Hundreds of abs exercises exist, and everyone claims to know which one is best for a strong middle. But, no single one provides a comprehensive workout for all the muscles of the abdomen, including the flutter or scissor kick.
This move, done by lying on your back and scissoring your legs, uses your rectus abdominis, the main ab muscle, and your obliques, the side ab muscles, for stabilization. But, you'll also feel the very fronts of your hips burn during the exercise. This is because the hip flexors work hard along with your abs to hold your legs just off the floor and kick.
If your back is healthy, then the flutter kick might be one of many exercises you include in your ab-training regimen to foster a more stable core, even if it alone isn't the "best." No single exercise can be considered best when it comes to the abs, though, as you need multiple moves to train all the muscles through their range of motion.
What Is The Flutter Kick?
A proper flutter kick is easy to perform as you need no equipment, except for a gym mat.
Lie on your back on a gym mat with your legs extended and your arms alongside your hips, palms down.
Lift your legs 4 to 6 inches off the floor. Press your low back into the mat.
Keep your legs straight as you rhythmically raise one leg higher, then switch. Move in a fluttering, up and down motion.
Perform for 15 to 20 repetitions. Alternatively, flutter kick for a period of time, such as 20 to 30 seconds.
To vary the move, cross the legs over and under each other rather than flutter them up and down. This change doesn't markedly alter the muscles used during the exercise; it's just a fun variation.
Your rectus abdominis -- the front sheath of your abs -- works when you flex, or bend, the torso at the waist. During the flutter kick, no bending happens so these ab muscles work as stabilizers only.
The hip flexors, which attach the pelvis, back and legs together, are the primary movers. Secondary muscles worked are those in the thighs. The obliques, at the sides of your abdomen, and quadriceps stabilize the activity along with the rectus abdominis.
Because the abs aren't among the primary muscles used during the flutter kick, it can't be the best ab exercise.
Hovering your legs off the floor to perform the flutter kick can cause stress to your back. If you feel pain, skip the kicks and choose more back-friendly core moves, such as front planks and crunches on a stability ball. You'll actually train the ab muscles more with these moves and reduce hip flexor activation.

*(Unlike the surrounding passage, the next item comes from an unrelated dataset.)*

0.2569, 0.0033, 0.002], ["Ga", 0.0217, 0.7391, 0.9945], ["Ga", 0.2361, 0.5203, 0.9993], ["Ga", 0.4628, 0.2943, 0.9981], ["Ga", 0.8111, 0.9584, 0.9959], ["Ga", 0.4973, 0.7612, 0.0056], ["Ga", 0.7691, 0.4791, 0.9966], ["N", 0.6466, 0.9345, 0.704], ["O", 0.3617, 0.1317, 0.5256], ["O", 0.6386, 0.9068, 0.8003], ["La", 0.6652, 0.879, 0.5774], ["N", 0.8185, 0.1039, 0.7894], ["O", 0.1629, 0.8513, 0.8758], ["La", 0.468, 0.3941, 0.6656], ["La", 0.5053, 0.7814, 0.8372], ["O", 0.9157, 0.3989, 0.8704], ["La", 0.7836, 0.8368, 0.752], ["La", 0.0825, 0.2886, 0.8494], ["O", 0.7145, 0.0021, 0.9535], ["La", 0.7888, 0.2843, 0.8262], ["O", 0.0276, 0.5419, 0.4598], ["O", 0.8047, 0.8239, 0.6256], ["N", 0.2734, 0.8066, 0.4577], ["La", 0.2115, 0.6289, 0.4933], ["O", 0.6328, 0.048, 0.6176], ["O", 0.2774, 0.4209, 0.6978], ["O", 0.9416, 0.9116, 0.7105], ["La", 0.9942, 0.0943, 0.7548], ["O", 0.378, 0.6507, 0.8881], ["N", 0.3561, 0.4121, 0.975], ["La", 0.4814, 0.0755, 0.6629], ["N", 0.6588, 0.1415, 0.4413], ["O", 0.0653, 0.6783, 0.5374], ["N", 0.0778, 0.2197, 0.9497], ["O", 0.083, 0.2892, 0.7787], ["N", 0.137, 0.631, 0.9692], ["La", 0.8058, 0.491, 0.587], ["N", 0.8645, 0.3686, 0.9706], ["La", 0.9697, 0.673, 0.6826], ["O", 0.6761, 0.5617, 0.9603], ["O", 0.3796, 0.7786, 0.6915], ["N", 0.2068, 0.4315, 0.5213], ["La", 0.2154, 0.0353, 0.4802], ["La", 0.7797, 0.9678, 0.8441], ["La", 0.7986, 0.0046, 0.6637], ["N", 0.6995, 0.1645, 0.8784], ["O", 0.2894, 0.9969, 0.6303], ["O", 0.7984, 0.798, 0.4532], ["La", 0.058, 0.0222, 0.9309], ["O", 0.5146, 0.5576, 0.7094], ["La", 0.8277, 0.9833, 0.4873], ["La", 0.2655, 0.1563, 0.5855], ["O", 0.3005, 0.5936, 0.599], ["O", 0.4406, 0.9847, 0.873], ["O", 0.1094, 0.7963, 0.6468], ["La", 0.941, 0.1825, 0.5776], ["O", 0.9479, 0.387, 0.5499], ["La", 0.4926, 0.7892, 0.4695], ["N", 0.4292, 0.2306, 0.6196], ["La", 0.0439, 0.322, 0.4906], ["O", 0.038, 0.5852, 0.8215], ["La", 0.5994, 0.7321, 0.6764], ["La", 0.6676, 0.4338, 0.478], ["O", 0.7342, 0.5628, 0.5264], ["La", 0.2994, 0.2551, 0.7638], ["La", 0.5045, 0.2102, 0.8569], ["La", 0.496, 0.9865, 0.9367], ["La", 0.1115, 0.3099, 0.679], ["O", 0.8539, 0.8378, 0.5363], ["La", 0.2568, 0.7655, 0.9268], ["N", 0.9228, 0.8595, 0.969], ["La", 0.1263, 0.4866, 0.5814], ["N", 0.8503, 0.3623, 0.4428], ["La", 0.3152, 0.6011, 0.7334], ["O", 0.353, 0.453, 0.7793], ["La", 0.8904, 0.6692, 0.4972], ["La", 0.0003, 0.4782, 0.9274], ["La", 0.5948, 0.4745, 0.7726], ["La", 0.3171, 0.7826, 0.6286], ["La", 0.7258, 0.2109, 0.9414], ["O", 0.4482, 0.9997, 0.4547], ["N", 0.4773, 0.7773, 0.9538], ["O", 0.9649, 0.4566, 0.695], ["N", 0.5913, 0.2435, 0.6948], ["La", 0.4829, 0.5832, 0.5705], ["O", 0.4736, 0.4406, 0.4503], ["O", 0.5985, 0.9022, 0.5131], ["N", 0.011, 0.02, 0.458], ["N", 0.5906, 0.2819, 0.802], ["La", 0.1034, 0.9954, 0.6677], ["O", 0.8031, 0.298, 0.6156], ["La", 0.2481, 0.0095, 0.8433], ["O", 0.7816, 0.6832, 0.7078], ["O", 0.905, 0.8276, 0.8092], ["La", 0.4876, 0.5405, 0.9364], ["O", 0.1601, 0.9777, 0.7821], ["O", 0.0909, 0.1491, 0.5315], ["O", 0.5431, 0.5879, 0.8241], ["O", 0.2873, 0.2245, 0.8344], ["O", 0.8891, 0.6349, 0.9086], ["O", 0.1839, 0.4125, 0.8909], ["O", 0.7576, 0.1093, 0.5398], ["O", 0.0751, 0.0965, 0.8693], ["La", 0.1082, 0.7676, 0.8049], ["La", 0.6144, 0.2449, 0.5882], ["La", 0.9948, 0.4802, 0.7645], ["O", 0.5106, 0.2049, 0.9536], ["La", 0.6216, 0.1097, 0.7568], ["N", 0.928, 0.1765, 0.6916], ["O", 0.4468, 0.3889, 0.8903], ["O", 0.4165, 0.0852, 0.7626], ["O", 0.1184, 0.2864, 0.612], ["N", 0.3309, 0.7699, 0.7904], ["La", 0.558, 0.1006, 0.5025], ["La", 0.3637, 0.3325, 0.495], ["La", 0.7533, 0.7502, 0.9378], ["O", 0.6204, 0.6293, 0.4322], ["La", 0.9811, 0.8052, 0.5896], ["O", 0.6992, 0.7887, 0.8753], ["N", 0.5235, 0.7492, 0.6085], ["O", 0.603, 0.4536, 0.6115], ["N", 0.8029, 0.4786, 0.7899], ["N", 0.2675, 0.9925, 0.9491], ["La", 0.7956, 0.3242, 0.6843], ["O", 0.1998, 0.1412, 0.7093], ["N", 0.2236, 0.231, 0.4553], ["La", 0.3432, 0.4988, 0.8454], ["O", 0.5678, 0.3212, 0.5231], ["La", 0.2772, 0.2756, 0.9311], ["La", 0.8424, 0.6112, 0.8439], ["La", 0.3294, 0.9145, 0.745], ["O", 0.0998, 0.6562, 0.7401], ["O", 0.9923, 0.0107, 0.6132], ["O", 0.4153, 0.6553, 0.5113], ["O", 0.9576, 0.5981, 0.6135]]}, "definitions": "The barrier for holes is the channel's valence edge less the insulator's, and that for electrons is the insulator's conduction edge less the channel's. By our own rule, the glass's valence edge passes over one filled level for every 20 anions, which in oxides usually puts it 0.2 to 0.7 eV under the highest, and with nitrogen can put it further. Its conduction edge passes over up to as many empty levels that are spread over fewer than ten atoms.", "run_times": ["r²SCAN and HSE06 on the channel's crystal in our DFT code (8 atoms): 46 s on 16 vCPUs (Intel Xeon).", "melt, quench and vibrations of the glass with PET-MAD, 6 runs (92 atoms): 809 to 1,671 s each on 4 vCPUs (AMD EPYC, Intel Xeon).", "r²SCAN relaxation of the glass in our DFT code, 6 runs (92 atoms): 412 to 1,314 s each on 16 vCPUs (AMD EPYC).", "levels of the glass in our DFT code, once with HSE06 and twice with dielectric-dependent PBE0, 6 runs (92 atoms): 327 to 481 s each on 16 vCPUs (AMD EPYC).", "melt and quench of the insulator on the channel with PET-MAD, 10 runs (216 atoms): 580 to 2,804 s each on 16 vCPUs (AMD EPYC, Intel Xeon).", "r²SCAN relaxation of the stack in our DFT code, 10 runs (216 atoms): 360 to 957 s each on 16 vCPUs (AMD EPYC, Intel Xeon)."]}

If you do flutter kicks consistently at every workout you could develop back pain due to overly tight hip flexors. When these muscles at the front side of your hip attachment become tight, they pull on the muscles of the lower spine. Over time, this leads to imbalances that can cause serious discomfort and even lumbar disc disorders.

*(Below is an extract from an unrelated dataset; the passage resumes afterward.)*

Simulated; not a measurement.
{"material": "amorphous La₀.₈Zn₀.₂O₁.₄ on GaN", "family": "amorphous insulators on GaN and silicon carbide", "design": {"channel": "GaN", "host": "La", "guest": "Zn", "share": 0.2, "nitrogen": 0}, "what": "band alignment of amorphous La₀.₈Zn₀.₂O₁.₄ on GaN(0001)", "method": "The line-up is the mean of 10 stacks in r²SCAN, and the insulator's edges are the median of 6 vibrating cells in dielectric-dependent PBE0. All were quenched with the learned potential PET-MAD. The channel's edges are HSE06's, with spin–orbit coupling. The code is our DFT code, but for the channel's lattice and spin–orbit shift and the permittivity, which are VASP's. The interfaces are abrupt, with no interlayer. A stack has a gap if r²SCAN gives it over 0.3 eV at its one k-point. The others are averaged in, and the barriers are unsound if they are the majority. The optical permittivity is from r²SCAN in VASP.", "check_against_measurements": {"summary": "Barriers for holes were compared with 18 photoemission values from three groups, mostly of simple oxides on GaN. A change of insulator within one group's values was 0.63 eV off, against 1.03 eV for predicting no change, but among the metal oxides alone it was hardly better than predicting no change. Barriers for electrons failed the same check (1.6 eV off, no better than no change), and oxynitrides, the interface's own dipole and the other properties are unchecked.", "properties": {"barrier for holes": {"bar": "missed, with an error in a change of 0.63 eV, where 0.5 was allowed and predicting no change gives 1.03", "least_change_taken_as_resolved": "0.65 eV"}}, "failed": {"barrier for electrons": "an error in a change of 1.63 eV, against a bar of 0.50 and 1.60 for predicting no change"}}, "known_limit": "Against 12 measured cases on GaN and SiC, ten of this method's conduction edges were within about 0.8 eV, as often high as low. MgO's was about 3 eV too low, and that of an oxide of Al and Ti 1.5 eV too high. So a change in the barrier for electrons between insulators was no better than predicting none.", "caveats": ["By our own rule, a cell is partly crystallised if its cations' strongest Bragg peak is over half a perfect crystal's. Glassy ones have 0.15 to 0.4 of it, and some lie between.", "The hybrid's gaps of these glasses can miss those of real films by about 2 eV either way. Silica's is 9.9 eV against a measured 8.9 (Afanas'ev and Stesmans, 2000), and MgO's barriers on GaN are 2.3 eV for holes and 0.1 for electrons, against a measured 1.2 and 2.8 (Supardan and colleagues, 2019)."], "against_photoemission": "This very pair wasn't compared. In the check's La₂O₃ on GaN, the barrier for holes is 0.97 eV below one group's measured value. This design may miss by another amount.", "percent_of_stacks_with_a_gap": 100.0, "channel_gap_ev": 3.154, "values": {"electron_barrier_ev": 1.428, "hole_barrier_ev": 0.241, "insulator_gap_ev": 4.823, "density_g_cm3": 5.989, "optical_permittivity": 4.16}, "standard_errors_of_sampling": {"electron_barrier_ev": 0.127, "hole_barrier_ev": 0.121, "insulator_gap_ev": 0.046, "density_g_cm3": 0.05, "optical_permittivity": 0.031}, "partly_crystallised_but_counted_with_the_rest": {"stacks": "0 of 10", "cells_of_the_glass": "1 of 6"}, "definitions": "The barrier for holes is the channel's valence edge less the insulator's, and that for electrons is the insulator's conduction edge less the channel's. By our own rule, the glass's valence edge passes over one filled level for every 20 anions, which in oxides usually puts it 0.2 to 0.7 eV under the highest, and with nitrogen can put it further. Its conduction edge passes over up to as many empty levels that are spread over fewer than ten atoms.", "run_times": ["r²SCAN and HSE06 on the channel's crystal in our DFT code (4 atoms): 11 s on 16 vCPUs (Intel Xeon).", "melt, quench and vibrations of the glass with PET-MAD, 6 runs (96 atoms): 1,725 to 1,817 s each on 4 vCPUs (AMD EPYC).", "r²SCAN relaxation of the glass in our DFT code, 6 runs (96 atoms): 185 to 885 s each on 16 vCPUs (AMD EPYC).", "levels of the glass in our DFT code, once with HSE06 and twice with dielectric-dependent PBE0, 6 runs (96 atoms): 302 to 584 s each on 16 vCPUs (AMD EPYC, Intel Xeon).", "melt and quench of the insulator on the channel with PET-MAD, 10 runs (273 atoms): 921 to 1,652 s each on 16 vCPUs (AMD EPYC, Intel Xeon).", "r²SCAN relaxation of the stack in our DFT code, 10 runs (363 atoms): 417 to 1,070 s each on 16 vCPUs (AMD EPYC, Intel Xeon)."]}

Flutter kicks aren't the only ab exercise that contribute to tight hip flexors. The classic sit-up and straight-leg hanging leg raise are two other hip flexor-tightening moves. Sitting much of the day at a computer or driving a long commute are other reasons your hip flexors may be tight.
A Mix of Exercises is Best
Flutter kicks aren't the best abs exercise because they don't challenge all the muscles of your abdomen. No one exercise can, though, as you need to get a complete workout you must include in side-bending, rotation, stabilization and flexion movement. Flutter kicks and planks are stabilization moves. Bicycle crunches and cable woodchops train functional rotation and side bending. Crunches are an example of flexion.